Near the end of the event, a “big surprise” that was being teased prior to Wednesday was revealed to those in attendance.
Warlick and several former Lady Vol basketball players at the Hall of Fame to support the cause of raising awareness to ending Alzheimer’s unveiled the cover of the inaugural Alz magazine which features Lady Vol legend and WNBA All-Star and MVP Candace Parker on the cover.
“What better place to reveal our big surprise than here,” Melissa Bingham, this year’s chair of the Walk to End Alzheimer’s said.
“It’s huge for her to be on the inaugural issue of a nationwide publication, to me that says a lot about the impact, which is why she walks is because of Pat,” Bingham said.

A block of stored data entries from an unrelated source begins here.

La 1.285 4.744 0.207
O 4.432 6.127 0.294
O 8.279 2.187 0.354
Hf 9.67 7.134 0.354
O 0.586 7.356 0.875
La 7.627 10.57 0.907
O 0.673 10.85 0.897
La 4.366 1.943 1.091
La 7.591 4.367 1.362
O 8.867 8.548 1.449
O 0.347 3.112 1.472
O 5.886 8.447 1.633
O 9.422 5.686 1.776
O 2.874 8.596 2.022
O 5.979 0.552 2.242
O 3.715 3.814 2.364
La 4.108 5.985 2.832
La 0.728 0.847 2.978
O 3.242 0.845 3.116
O 6.473 5.558 3.083
La 4.527 9.767 3.194
La 0.823 8.034 3.313
La 7.721 7.653 3.407
O 9.474 0.211 3.464
La 10.825 4.412 3.623
O 1.663 5.938 3.778
La 7.435 0.973 4.128
O 9.758 7.846 4.442
O 1.03 2.65 4.522
La 3.489 2.762 4.524
O 6.686 9.511 4.47
O 1.12 10.063 4.473
O 3.938 8.218 4.98
O 4.278 4.95 5.059
O 5.79 2.273 5.283
La 6.511 4.547 5.496
O 9.964 4.388 5.718
La 9.899 10.062 5.72
O 7.327 6.708 5.805
La 2.666 10.504 6.249
O 8.449 0.862 6.267
La 2.643 6.451 6.326
O 0.688 7.701 6.493
La 9.63 6.563 6.602
La 5.727 8.311 6.555
O 2.811 1.946 6.738
La 0.474 2.658 6.886
O 5.088 10.511 7.117
O 0.578 10.891 7.195
La 6.561 1.269 7.507
O 1.644 4.581 7.608
O 9.117 8.812 7.663
O 3.091 8.728 7.83
O 6.477 3.618 7.879
O 4.353 5.843 7.876
La 3.862 3.518 8.267
La 0.667 8.847 8.549
O 9.626 5.988 8.913
O 5.921 8.156 9.092
O 0.482 2.421 9.306
La 4.369 10 9.406
O 4.513 1.413 9.522
O 7.415 0.245 9.558
La 7.701 4.848 9.576
La 8.066 8.94 9.713
La 0.58 4.969 9.923
La 4.002 6.641 9.977
O 1.722 7.106 9.996
O 2.099 10.351 10.008
La 9.713 0.998 10.184
O 2.881 4.074 10.35
O 10.254 9.619 10.4
O 9.02 3.32 10.538
La 2.122 1.474 10.699
O 5.872 4.132 11.118
La 6.16 1.811 11.32
O 3.929 8.603 11.563
O 7.858 5.945 11.744
La 1.319 8.867 11.78
O 8.375 1.167 12.153
O 0.104 1.365 12.2
O 3.861 1.652 12.349
O 4.416 5.914 12.345
O 10.807 7.093 12.34
O 7.64 9.536 12.326
O 0.936 4.645 12.411
La 3.156 3.931 12.777
Hf 6.362 5.168 12.83
La 9.602 3.245 12.876
La 8.687 7.673 13.094
O 2.042 10.726 13.221
O 7.184 3.313 13.334
Hf 4.242 7.72 13.33
O 6.03 0.772 13.602
O 2.236 7.492 13.577
Hf 8.041 10.96 13.638
O 6.239 7.204 13.671
Hf 0.745 6.168 13.812
Hf 3.873 0.38 13.99
Hf 0.416 0.589 14.126
O 9.882 9.884 14.111
O 4.429 9.454 14.422
O 5.222 4.389 14.48
O 9.595 1.529 14.551
O 1.357 2.28 14.617
O 10.596 4.563 14.716
O 7.904 5.833 14.82
O 2.393 5.034 14.875
Hf 6.289 2.461 14.956
O 10.322 7.243 15.015
O 4.196 2.003 15.062
O 7.66 8.973 15.429
O 4.464 7.069 15.48
O 7.499 0.778 15.669
Hf 6.571 7.127 15.745
O 2.732 10.876 15.906
Hf 1.133 3.709 15.96
O 8.07 3.335 16.055
Hf 4.127 4.9 16.122
Hf 9.389 5.428 16.143
Hf 9.731 8.928 16.054
O 10.995 0.013 16.185
Hf 3.966 9.099 16.411
O 5.133 0.028 16.497
Hf 9.293 1.442 16.67
O 5.454 3.027 16.868
O 2.913 3.436 16.87
O 0.4 5.671 16.886
O 8.689 7.19 17.04
Hf 6.841 10.26 17.045
Hf 3.773 1.53 17.163
O 10.689 2.91 17.152
O 5.943 5.581 17.2
O 2.236 8.371 17.166
O 5.772 8.45 17.224
O 8.842 10.432 17.426
Hf 1.458 10.338 17.543
O 3.346 6.048 17.638
O 10.861 8.916 17.732
Hf 7.111 3.67 17.858
O 1.859 1.369 18.035
O 8.767 4.879 18.047
O 7.894 1.814 18.194
Hf 1.427 6.618 18.287
O 3.496 10.293 18.274
O 1.426 4.511 18.999
Hf 4.846 6.261 18.962
O 6.264 10.315 18.996
O 10.122 1.045 19.087
O 4.622 1.68 19.134
Hf 0.586 2.627 19.148
Hf 8.893 6.519 19.18
O 8.479 8.503 19.226
Hf 9.861 10.004 19.315
O 6.858 6.509 19.649
O 0.939 10.296 19.561
O 10.858 6.953 19.652
O 4.465 4.561 19.821
O 7.044 3.431 19.86
Hf 4.483 10.78 19.944
O 2.718 6.643 20.097
O 4.789 7.947 20.087
Hf 6.695 8.62 20.163
Hf 8.448 1.853 20.324
O 9.951 3.293 20.297
O 1.732 2.595 20.822
Hf 5.267 2.836 20.764
Hf 2.431 4.674 20.809
O 8.503 10.754 20.779
O 10.345 9.106 21.245
O 3.171 9.646 21.18
O 9.068 5.852 21.286
O 5.761 9.952 21.422
O 0.65 5.213 21.504
Hf 1.234 9.936 21.468
O 6.719 1.667 21.606
O 4.133 1.051 21.658
Hf 3.609 7.631 21.848
O 7.577 7.945 21.824
Hf 10.816 7.026 21.932
O 3.74 3.504 21.999
Hf 10.108 4.039 22.252
O 6.139 4.218 22.293
O 9.096 2.195 22.397
O 1.54 8.112 22.428
Hf 7.363 5.936 22.492
Hf 8.589 9.574 22.53
O 2.976 5.83 22.616
O 1.09 0.427 22.69
O 5.381 6.662 22.68
Hf 2.498 1.997 22.788
Hf 4.998 10.688 23.133
O 0.665 3.135 23.326
O 8.4 4.385 23.431
O 9.733 8.111 23.393
Hf 7.262 2.547 23.452
Hf 4.529 4.758 23.584
O 10.598 5.751 23.661
O 4.11 8.795 23.662
O 6.69 9.426 23.875
O 9.066 10.776 23.949
O 3.357 0.549 24.13
O 6.058 0.988 24.183
O 3.103 3.357 24.343
O 7.428 6.607 24.452
La 10.486 1.474 24.562
Hf 5.686 7.727 24.659
O 5.87 3.63 24.756

Relaxed crystal structures

Pd2CuSb (Fm-3m), relaxed in r2SCAN:
{"group": "Fm-3m", "cell": {"a": 6.315}, "sites": [["Sb", "4a", 0, 0, 0], ["Cu", "4b", 0.5, 0.5, 0.5], ["Pd", "8c", 0.25, 0.25, 0.25]]}

PdCuSb2 (P-3m1), relaxed in r2SCAN:
{"group": "P-3m1", "cell": {"a": 4.187, "c": 5.288}, "sites": [["Cu", "1a", 0, 0, 0], ["Pd", "1b", 0, 0, 0.5], ["Sb", "2d", "1/3", "2/3", 0.252]]}

Cu3SbTe (P4/nmm), relaxed in r2SCAN:
{"group": "P4/nmm", "origin": 2, "cell": {"a": 4.011, "c": 12.027}, "sites": [["Cu", "4f", 0.75, 0.25, 0.2498], ["Cu", "2c", 0.25, 0.25, 0.8806], ["Sb", "2c", 0.25, 0.25, 0.0985], ["Te", "2c", 0.25, 0.25, 0.6146]]}

Cu2SbTe2 (Pnma), relaxed in r2SCAN:
{"group": "Pnma", "cell": {"a": 21.095, "b": 4.239, "c": 6.005}, "sites": [["Cu", "4c", 0.1093, 0.25, 0.0978], ["Cu", "4c", 0.2036, 0.75, 0.5919], ["Sb", "4c", 0.0113, 0.25, 0.3425], ["Te", "4c", 0.1096, 0.75, 0.8643], ["Te", "4c", 0.2026, 0.25, 0.3607]]}

Cu7Sb2Te2 (P4mm), relaxed in r2SCAN:
{"group": "P4mm", "cell": {"a": 4.023, "c": 12.02}, "sites": [["Cu", "2c", 0.5, 0, 0.2517], ["Cu", "2c", 0.5, 0, 0.7508], ["Cu", "1a", 0, 0, 0.8834], ["Cu", "1b", 0.5, 0.5, 0.1163], ["Cu", "1a", 0, 0, 0.3916], ["Sb", "1a", 0, 0, 0.1027], ["Sb", "1b", 0.5, 0.5, 0.8991], ["Te", "1a", 0, 0, 0.615], ["Te", "1b", 0.5, 0.5, 0.4018]]}

CuSbTe (P-3m1), relaxed in r2SCAN:
{"group": "P-3m1", "cell": {"a": 4.291, "c": 10.615}, "sites": [["Sb", "2d", "1/3", "2/3", 0.0716], ["Cu", "2d", "1/3", "2/3", 0.3113], ["Te", "2c", 0, 0, 0.3646]]}

Cu3Sb2Te3 (Pmmn), relaxed in r2SCAN:
{"group": "Pmmn", "origin": 2, "cell": {"a": 16.973, "b": 4.264, "c": 6.063}, "sites": [["Cu", "4f", 0.1356, 0.25, 0.0978], ["Cu", "2b", 0.25, 0.75, 0.5939], ["Sb", "4f", 0.0145, 0.25, 0.3449], ["Te", "4f", 0.8659, 0.25, 0.1305], ["Te", "2a", 0.25, 0.25, 0.3649]]}

Cu5Sb4Te5 (Imm2), relaxed in r2SCAN:
{"group": "Imm2", "cell": {"a": 29.872, "b": 4.298, "c": 6.082}, "sites": [["Te", "2a", 0, 0, 0.365], ["Cu", "2b", 0, 0.5, 0.5917], ["Cu", "4c", 0.0645, 0, 0.0944], ["Te", "4c", 0.4342, 0, 0.3698], ["Sb", "4c", 0.1325, 0, 0.3448], ["Sb", "4c", 0.3506, 0, 0.1519], ["Cu", "4c", 0.2828, 0, 0.4078], ["Te", "4c", 0.2176, 0, 0.1336]]}

Cu2SbTe2 (R-3m), relaxed in r2SCAN:
{"group": "R-3m", "cell": {"a": 4.228, "c": 52.006}, "sites": [["Sb", "6c", 0, 0, 0.3184], ["Cu", "6c", 0, 0, 0.2689], ["Te", "6c", 0, 0, 0.0767], ["Cu", "6c", 0, 0, 0.1258], ["Te", "6c", 0, 0, 0.4731]]}

Cu5Sb4Te5 (R3m), relaxed in r2SCAN:
{"group": "R3m", "cell": {"a": 4.27, "c": 73.753}, "sites": [["Sb", "3a", 0, 0, 0.6667], ["Sb", "3a", 0, 0, 0.3541], ["Cu", "3a", 0, 0, 0.3888], ["Te", "3a", 0, 0, 0.0634], ["Te", "3a", 0, 0, 0.1022], ["Cu", "3a", 0, 0, 0.7769], ["Sb", "3a", 0, 0, 0.8116], ["Sb", "3a", 0, 0, 0.4991], ["Cu", "3a", 0, 0, 0.5339], ["Te", "3a", 0, 0, 0.2085], ["Cu", "3a", 0, 0, 0.2433], ["Te", "3a", 0, 0, 0.9189], ["Te", "3a", 0, 0, 0.9574], ["Cu", "3a", 0, 0, 0.6321]]}

N 0.325 1.628 10.618
N 10.08 7.751 10.591
N 0.782 10.01 10.57
Ga 1.11 4.981 10.967
Ga 5.653 10.001 11.017
Ga 5.139 1.511 11.138
Ga 7.371 3.706 11.056
Ga 4.356 4.556 11.093
Ga 6.532 6.87 11.119
Ga 8.733 9.111 11.144
Ga 8.263 0.67 11.177
Ga 2.112 2.176 11.187
Ga 10.423 2.885 11.15
Ga 2.515 10.612 11.211
Ga 9.525 6.006 11.317
Ga 3.738 7.735 11.293
Ga -0.54 11.282 11.299
Ga 0.191 8.42 11.491
F 1.997 7.753 11.995
H 8.288 0.595 12.709
O 1.006 5.081 12.764
O 5.368 10.211 12.831
O 4.815 1.808 12.95
O 7.307 3.316 12.867
O 4.825 4.753 12.924
O 6.664 7.428 12.876
O 1.852 2.513 13.003
O 9.014 8.986 12.976
O 10.387 3.007 13.08
O 4.22 7.583 13.051
O -0.263 10.644 13.083
O 2.527 10.816 13.074
O 9.064 6.091 13.175
O -0.011 7.825 13.279
Al 8.195 7.626 13.745
Al 5.611 3.229 13.76
Al 0.498 3.63 13.795
Al 5.457 8.682 13.763
Al 8.717 2.907 13.911
Al 0.859 6.42 13.922
Al 4.126 11.126 13.94
Al 4.176 6.072 13.957
Al 10.505 9.195 14.175
Al 1.122 11.054 14.33
Al 2.834 2.37 14.501
O 2.492 6.189 14.584
O 8.682 1.326 14.766
O -0.212 5.223 14.839
O 6.898 8.585 14.934
O 4.361 9.555 14.949
O 4.146 3.509 14.973
Al 9.41 5.718 14.979
O 5.588 0.551 15.065
O 3.127 0.698 15.139
O 9.556 7.635 15.142
O 0.457 0.74 15.2
O 6.694 2.987 15.226
O 8.98 4.027 15.193
O 0.676 9.54 15.231
O 1.381 3.119 15.315
O 9.41 10.262 15.284
Al 10.177 0.521 15.402
O 4.867 6.524 15.501
Al 7.08 1.2 15.646
O 7.539 5.963 15.706
Al 7.928 9.629 16.011
Al 6.428 7.265 16.22
Al 7.459 4.236 16.302
Al 2.761 6.578 16.312
Al 4.562 0.908 16.539
Al 0.667 2.045 16.649
Al 0.048 5.223 16.643
O 0.93 6.757 16.625
Al 4.156 9.289 16.644
O 7.241 11.098 16.605
Al 4.344 4.001 16.693
O 10.361 1.587 16.799
O 2.752 8.279 16.76
Al 0.987 8.785 16.824
O 9.87 5.838 16.944
Al 9.55 7.589 17.091
O 7.928 8.272 17.152
O 6.206 1.507 17.258
O 3.826 2.398 17.277
O 5.925 4.508 17.383
O 3.159 5.197 17.374
O 5.361 8.173 17.397
O 10.748 8.834 17.43
O 0.201 3.701 17.51
O 4.024 10.834 17.5
O 8.528 3.857 17.769
Al 9.518 2.464 18.038
Al 7.137 0.376 18.127
O 1.552 1.401 18.094
O 1.521 9.763 18.424
Al 9.071 5.346 18.73
O 8.517 1.178 18.764
Al 3.304 2.32 18.97
O 9.642 7.151 19.011
Al 1.576 -0.061 19.128
Al 5.05 7.704 19.081
Al 10.327 9.38 19.068
Al 5.875 4.633 19.207
O -0.605 11.075 19.236
Al 2.895 5.342 19.329
O 5.93 10.787 19.295
Al 0.335 3.499 19.378
O 2.162 3.674 19.399
O 4.62 6.02 19.368
O 1.604 6.644 19.398
O 8.721 10.124 19.372
Al 4.114 10.659 19.405
O 10.583 2.229 19.454
O 10.696 4.949 19.5
O 3.727 8.828 19.468
O 3.389 0.589 19.598
Al 1.912 8.445 19.649
Al 9.897 0.528 19.692
O 4.816 3.249 19.676
O 7.523 5.187 19.714
Al -0.246 6.676 19.854
O 6.493 8.08 19.949
Al 7.149 9.656 19.858
O 0.065 8.507 20.085
O 1.572 -0.316 21.111
O 6.724 2.067 21.341
O 0.525 3.613 21.312
O 3.018 5.172 21.287
O 3.968 10.623 21.345
O 9.344 0.641 21.414
O 3.396 2.277 21.549
Al 5.23 2.925 21.545
O 5.781 4.771 21.521
O 2.009 8.617 21.473
O 8.946 3.847 21.58
Al 7.584 5.125 21.646
O 10.769 6.326 21.586
O 7.251 9.747 21.631
Al 3.138 0.45 21.67
O 8.009 6.913 21.734
O 4.816 7.634 21.739
Al 2.232 3.65 21.829
O 10.023 9.268 21.777
Al 0.459 9.581 21.774
Al 8.336 2.129 21.903
Al 10.595 4.513 21.9
Al 6.619 8.064 21.887
Al 4.456 5.894 21.986
Al 3.641 8.99 21.996
Al 8.761 10.482 22.143
Al 9.608 7.533 22.158
H -0.036 1.284 22.834
H 6.227 -0.242 22.883
H 1.334 6.711 22.909
N 3.073 0.503 23.644
N 5.248 2.855 23.642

Along with the theme of teamwork and the public coming together for volunteer work and donations towards Alzheimer’s research, the other main theme of the event was working towards a day when there is the first Alzheimer’s survivor.
“Wouldn’t it be amazing if we had a survivor?” Bingham said.
The 2019 Walk to End Alzheimer’s will take place on Sept. 21 at Zoo Knoxville.
“Come out and be a part of it, we have a great time,” Bingham said. “You get to spend the day at the zoo, so it’s fun.”
Bingham also said that if you don’t have your own team for the Walk, that a group of former Lady Vols have their own team that has spots available for fans to join.
Bingham added other ways that the public can get involved beyond the annual Walk.
“We have committees and if you feel like you can’t do a Walk, but you’re a good organizer, you can volunteer to be on a planning committee to get things ready,” Bingham said.
“More than anything, we can’t do any of this without research and that takes funds, so they can always donate on our website,” she added.